My work has been republished online and offline in all corners of the world by many different people and it always puts a smile on my face to know that someone out there appreciates my work and finds it worth sharing with their network. This in turn grows my network base as well. So I never frown upon sharing of my work as long as the appropriate credit (citation) is given. I think it’s only fair to do so!
A couple of months ago, I was giving a presentation to a group of consultants about the Social Media Hierarchy of Needs and the first comment I got from one of the attendees was “this is brilliant, did you copyright that?”, my reply was “who would it serve if I hog this information all to myself, besides the internet keeps a record of who said what first …”
Recently, I had someone simply copy one of my posts and publish it on their blog without any reference back to me. I was furious. I had every “right” to be though.
So this lead me to google more about internet copyright laws and understand my legal rights and the fine line between sharing and stealing other people’s work. As expected, I got roughly 22 million search results, but the one that caught my eye was by Brad Templeton, entitled 10 Big Myth About Copyright Explained that i strongly recommend reading. Here is a selection of some of the common myths explained in details by Templeton.

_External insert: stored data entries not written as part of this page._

Surrogate-model predictions

## MnTe (10-10) [P63/mmc] covered by Ti (10-11) [P63/mmc]
surrogate r2SCAN+rVV10 results
remark: this method failed a lab check: work of separation
work of separation: 2.3 J/m2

Machine-learning estimates, not calculations

We ran surrogate HSE06 on a Te vacancy paired with a Zn vacancy in ZnTe and found that its binding energy (positive if they attract) (Fermi level at mid-gap) is 1.6 eV.

When a La substitutional on Hf paired with Cu in an interstitial position in zircon-type HfSiO4 is calculated with estimated HSE06, the binding energy (positive if they attract) (La_Hf(-1) + Cu_i(+2) → La_Hf–Cu_i(+1)) is 1.02 eV.

We ran surrogate HSE06 on a S substitutional on O paired with a Sr substitutional on Ge in quartz-type GeO2 and found that its binding energy (positive if they attract) (S_O(0) + Sr_Ge(-2) → S_O–Sr_Ge(-2)) is 0.59 eV.

We ran ML-predicted HSE06 on a Be substitutional on Hf paired with a Sr substitutional on Hf in monoclinic HfO2 (P21/c, monoclinic) and found that its binding energy (positive if they attract) (Fermi level at mid-gap) is -0.15 eV.

When a C substitutional on Zn paired with a Ni substitutional on Zn in ZnO is calculated with ML-estimated HSE06, the binding energy (positive if they attract) (between neutral defects) is 0.52 eV.

We ran surrogate HSE06 on a Ba substitutional on Al paired with a Si substitutional on Al in sapphire (Al2O3) and found that its binding energy (positive if they attract) (between neutral defects) is 6.9 eV.

We ran ML-estimated HSE06 on antisite N on the B sublattice paired with Cr in an interstitial position in h-BN (P63/mmc, hexagonal) and found that its binding energy (positive if they attract) (N_B(0) + Cr_i(0) → N_B–Cr_i(0)) is 3.71 eV.

When a N substitutional on O paired with K in an interstitial position in A-type La2O3 is calculated with ML-estimated HSE06, the binding energy (positive if they attract) (N_O(+2) + K_i(+1) → N_O–K_i(+3)) is -0.15 eV.

When Be in an interstitial position paired with F in an interstitial position in rutile TiO2 is calculated with estimated HSE06, the binding energy (positive if they attract) (between neutral defects) is 2.95 eV.

We ran estimated HSE06 on a Cd substitutional on Be paired with a Nb substitutional on Be in wurtzite BeO and found that its binding energy (positive if they attract) (Cd_Be(0) + Nb_Be(+3) → Cd_Be–Nb_Be(+3)) is -0.01 eV.

When Cr in an interstitial position paired with the N self-interstitial in GaN is calculated with ML-estimated HSE06, the binding energy (positive if they attract) (Cr_i(+1) + N_i(-1) → Cr_i–N_i(0)) is 2.02 eV.

We ran estimated HSE06 on a B substitutional on In paired with a Sn substitutional on In in InP and found that its binding energy (positive if they attract) (B_In(0) + Sn_In(+1) → B_In–Sn_In(+1)) is -0.03 eV.

We ran ML-predicted HSE06 on Cu in an interstitial position paired with F in an interstitial position in β-Ga2O3 and found that its binding energy (positive if they attract) (Cu_i(+2) + F_i(-1) → Cu_i–F_i(+1)) is 1.14 eV.

We ran estimated HSE06 on a P substitutional on S paired with a S vacancy in zinc-blende ZnS (F-43m, cubic) and found that its binding energy (positive if they attract) (P_S(-1) + v_S(0) → P_S–v_S(-1)) is 0.29 eV.

We ran surrogate HSE06 on a La substitutional on Al paired with a Na substitutional on Al in AlAs and found that its binding energy (positive if they attract) (La_Al(0) + Na_Al(0) → La_Al–Na_Al(0)) is 0.27 eV.

We ran estimated HSE06 on C on Si's site next to Sr on Si's site in α-quartz SiO2 (P3221) and found that its binding energy (positive if they attract) (C_Si(0) + Sr_Si(-2) → C_Si–Sr_Si(-2)) is 1.33 eV.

Surrogate-model predictions

ML-predicted r²SCAN+rVV10 predicts that R-3c LaAlO3 (01-12) covered by P-3m1 CaI2 (0001) has a W_sep of 0.3 J/m2.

Surrogate-model predictions

Q: What does ML-estimated r2SCAN+rVV10 give for Co(110) [Fm-3m]/ScF3(100) [Pm-3m] (remark: this method failed a lab check: work of separation)?
A: The W_sep is 0.45 J m⁻².

Q: What does ML-estimated r2SCAN+rVV10 give for P21/c XeF4(10-2) on Pnma YScO3(100)?
A: The W_sep is 2.06 J m⁻².

Task: estimate the ML-estimated r2SCAN+rVV10 result for I4/mcm Ta2B(001) on I-42d CdSnP2(100) (remark: this method failed a lab check: work of separation).
Answer: W_sep 3.14 J m⁻²

Task: estimate the ML-estimated r2SCAN+rVV10 result for P63/mmc Ta2AlC(0001) on F-43m NiMnSb(111).
Answer: W_sep 3.9 J m⁻²

Task: estimate the ML-estimated r2SCAN+rVV10 result for ZrSi2(001) [Cmcm]/ZrO2(001) [P42/nmc] (remark: this method failed a lab check: work of separation).
Answer: W_sep 1.5 J m⁻²

Task: estimate the ML-estimated r2SCAN+rVV10 result for Ni(111) [Fm-3m]/CuS(0001) [P63/mmc].
Answer: W_sep 2.44 J m⁻²

Task: estimate the ML-estimated r2SCAN+rVV10 result for P4/nmm SrHCl(001) on I4/mmm Ba2ZrO4(001).
Answer: W_sep 0.48 J m⁻²

Task: estimate the ML-estimated r2SCAN+rVV10 result for NdCd(110) [Pm-3m]/NdSe(100) [Fm-3m].
Answer: W_sep 1.29 J m⁻²

Q: What does ML-estimated r2SCAN+rVV10 give for CuCrO2(1-102) [R-3m]/Mg2NF(001) [I41/amd]?
A: The W_sep is 1.58 J m⁻².

Q: What does ML-estimated r2SCAN+rVV10 give for Pm-3m TiRu(100) on P63/mmc PtSn(10-11)?
A: The W_sep is 4.19 J m⁻².

Task: estimate the ML-estimated r2SCAN+rVV10 result for Pm-3m TiRe(110) on Pm-3m VTc(111).
Answer: W_sep 5.02 J m⁻²

Task: estimate the ML-estimated r2SCAN+rVV10 result for MgB2(10-10) [P6/mmm]/AlInAs2(001) [P-4m2] [zincblende (100)] (remark: this method failed a lab check: work of separation).
Answer: W_sep 1.54 J m⁻²

Q: What does ML-estimated r2SCAN+rVV10 give for Al(111) on a polar orthorhombic hafnia-type HfO2(110) substrate (remark: this method failed a lab check: a work of adhesion's change between two substrates)?
A: The W_sep is 1.38 J m⁻².

Q: What does ML-estimated r2SCAN+rVV10 give for P63/mmc Ta2AlC(0001) on I4/mmm Mn2Au(110)?
A: The W_sep is 4 J m⁻².

Q: What does ML-estimated r2SCAN+rVV10 give for Ta3Al2C(100) [P4132]/TiW(100) [Fd-3m] [bcc (100)]?
A: The W_sep is 5.49 J m⁻².

Task: estimate the ML-estimated r2SCAN+rVV10 result for Zr3Al3C5(0001) [P63/mmc]/La(0001) [P63/mmc].
Answer: W_sep 2.2 J m⁻²

Q: What does ML-estimated r2SCAN+rVV10 give for PtTe2(0001) [P-3m1]/BaNbO3(111) [Pm-3m]?
A: The W_sep is 1.71 J m⁻².

Task: estimate the ML-estimated r2SCAN+rVV10 result for CaMg2N2(0001) [P-3m1]/FeGa3(101) [P42/mnm].
Answer: W_sep 1.45 J m⁻²

Task: estimate the ML-estimated r2SCAN+rVV10 result for I4/mmm Pt2Si(100) on P63/mmc Zr(0001).
Answer: W_sep 4.27 J m⁻²

Task: estimate the ML-estimated r2SCAN+rVV10 result for P63/mmc Sr(10-11) on F-43m SiC(110) (remark: this method failed a lab check: work of separation).
Answer: W_sep 2.09 J m⁻²

Q: What does ML-estimated r2SCAN+rVV10 give for PbBr2(101) [Pnma]/Mg2SiO4(100) [Pnma]?
A: The W_sep is 0.8 J m⁻².

Q: What does ML-estimated r2SCAN+rVV10 give for Pt(111) [Fm-3m]/TaNi2(001) [I4/mmm]?
A: The W_sep is 4.62 J m⁻².

Q: What does ML-estimated r2SCAN+rVV10 give for Cr3C2(100) [Pnma]/ScF3(100) [Pm-3m] (remark: this method failed a lab check: work of separation)?
A: The W_sep is 0.91 J m⁻².

Task: estimate the ML-estimated r2SCAN+rVV10 result for Ti2AlC(0001) [P63/mmc]/TaN(11-20) [P-6m2].
Answer: W_sep 4.11 J m⁻²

Surrogate-model predictions

| Formula | Space group | Case | Method | Remark | Result |
|---|---|---|---|---|---|
| polar orthorhombic HfO$_{2}$ | Pca2$_{1}$, orthorhombic | nearest-neighbor Ti$_\text{Hf}$–Ta$_\text{Hf}$ pair | ML-predicted hybrid DFT (HSE06) | shallow levels aren't counted | charge-state transition level (2−/3−) referenced to the VBM 5.43 eV |
| rock-salt MgO | - | nearest-neighbor Sn$_\text{Mg}$–N$_\text{O}$ pair | ML-predicted hybrid DFT (HSE06) | shallow levels aren't counted | charge-state transition level (2+/1+) referenced to the VBM 0.72 eV |
| 4H-SiC | P6$_{3}$mc, hexagonal | nearest-neighbor Sc$_\text{Si}$–O$_\text{C}$ pair | surrogate hybrid DFT (HSE06) | shallow levels aren't counted | charge-state transition level (1+/0) referenced to the VBM 2.52 eV |
| wurtzite AlN | P6$_{3}$mc, hexagonal | nearest-neighbor v$_\text{Al}$–Fe$_\text{Al}$ pair | ML-hybrid DFT (HSE06) | shallow levels aren't counted | charge-state transition level (2−/3−) referenced to the VBM 2.89 eV |
| monoclinic ZrO$_{2}$ | P2$_{1}$/c, monoclinic | nearest-neighbor F$_\text{i}$–Zn$_\text{Zr}$ pair | ML-estimated hybrid DFT (HSE06) | shallow levels aren't counted | charge-state transition level (1−/3−) referenced to the VBM 2.01 eV |
| wurtzite GaN | P6$_{3}$mc, hexagonal | nearest-neighbor v$_\text{Ga}$–Lu$_\text{Ga}$ pair | ML-hybrid DFT (HSE06) | shallow levels aren't counted | charge-state transition level (1+/0) referenced to the VBM 0.61 eV |
| zinc-blende SiGe | - | nearest-neighbor Fe$_\text{Si}$–Cr$_\text{Si}$ pair, ordered alloy structure | ML-estimated hybrid DFT (HSE06) | shallow levels aren't counted | charge-state transition level (1+/0) referenced to the VBM 0.1 eV |
| A-La$_{2}$O$_{3}$ | - | nearest-neighbor v$_\text{O}$–Zn$_\text{La}$ pair | ML-estimated hybrid DFT (HSE06) | shallow levels aren't counted | charge-state transition level (1−/2−) referenced to the VBM 4.81 eV |
| corundum (Al$_{2}$O$_{3}$) | - | nearest-neighbor P$_\text{Al}$–N$_\text{O}$ pair | ML-hybrid DFT (HSE06) | shallow levels aren't counted | charge-state transition level (3−/5−) referenced to the VBM 7.89 eV |
| Si$_{2}$N$_{2}$O | Cmc2$_{1}$, orthorhombic | defect pair of vanadium in an interstitial position and Mo incorporated on the Si sublattice | ML-estimated hybrid DFT (HSE06) | shallow levels aren't counted | charge-state transition level (3+/2+) referenced to the VBM 1.04 eV |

Surrogate-model predictions

{"formula": "NdS₂(100)/LaSF(101)", "xc": "ML-r2SCAN+rVV10", "separation work [J m-2]": 1.38}
{"formula": "LaScO₃(001)/Pb₂ZrTiO₆(100) [perovskite (110)]", "xc": "ML-r2SCAN+rVV10", "separation work [J m-2]": 3.11}
{"formula": "P4/mmm CoPt(001) on Pm-3m Ca3PN(100)", "xc": "ML-r2SCAN+rVV10", "remark": "this method failed a lab check: work of separation", "separation work [J m-2]": 2.27}
{"formula": "NiGe(101)/Co₂MnSi(111)", "xc": "ML-r2SCAN+rVV10", "separation work [J m-2]": 4.06}
{"formula": "Fm-3m K2Te(110) on I4mm BaSrTi2O6(100) [perovskite (110)]", "xc": "ML-r2SCAN+rVV10", "separation work [J m-2]": 0.51}
{"formula": "P63/mmc Hf2S(0001) on Pnma LaYO3(110)", "xc": "ML-r2SCAN+rVV10", "remark": "this method failed a lab check: work of separation", "separation work [J m-2]": 2.09}
{"formula": "Si₂N₂O(100)/trigonal GeO₂(10-10)", "xc": "ML-r2SCAN+rVV10", "separation work [J m-2]": 4.51}
{"formula": "SmRh(100)/Pt(110)", "xc": "ML-r2SCAN+rVV10", "separation work [J m-2]": 4.71}
{"formula": "VRh₃(100)/InN(11-20)", "xc": "ML-r2SCAN+rVV10", "remark": "this method failed a lab check: work of separation", "separation work [J m-2]": 3.36}
{"formula": "P63/m Nb3S4(10-10) on F-43m CuBr(110)", "xc": "ML-r2SCAN+rVV10", "remark": "this method failed a lab check: work of separation", "separation work [J m-2]": 0.98}
{"formula": "F-43m CdTe(111)B on P-3m1 CaMg2N2(0001)", "xc": "ML-r2SCAN+rVV10", "separation work [J m-2]": 0.8}
{"formula": "Ti(0001)/NbSe₂(0001)", "xc": "ML-r2SCAN+rVV10", "separation work [J m-2]": 3.02}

- “If it doesn’t have a copyright notice, it’s not copyrighted.”
- “If I don’t charge for it, it’s not a violation.”
- “My posting was just fair use”
- “If you don’t defend your copyright, you lose it!”
- “If I make up my own stories, but base them on another work, my new work belongs to me.”
- “They emailed me a copy, so I can repost it”
- “It doesn’t hurt anybody, in fact it’s free advertising”
I’m assuming you do understand that all the above are myths, ie FALSE!
According to Templeton, copyrighting has two main purposes: a) “the protection of the author’s right to obtain commercial benefit from valuable work”, and b) “the protection of the author’s general right to control how a work is used.”
Does this mean you can’t republish or reproduce anything? Not at all! In most cases, all you need to do is just credit the author for his work – acknowledge his/her efforts, it’s always nice to say thank you. Think About It!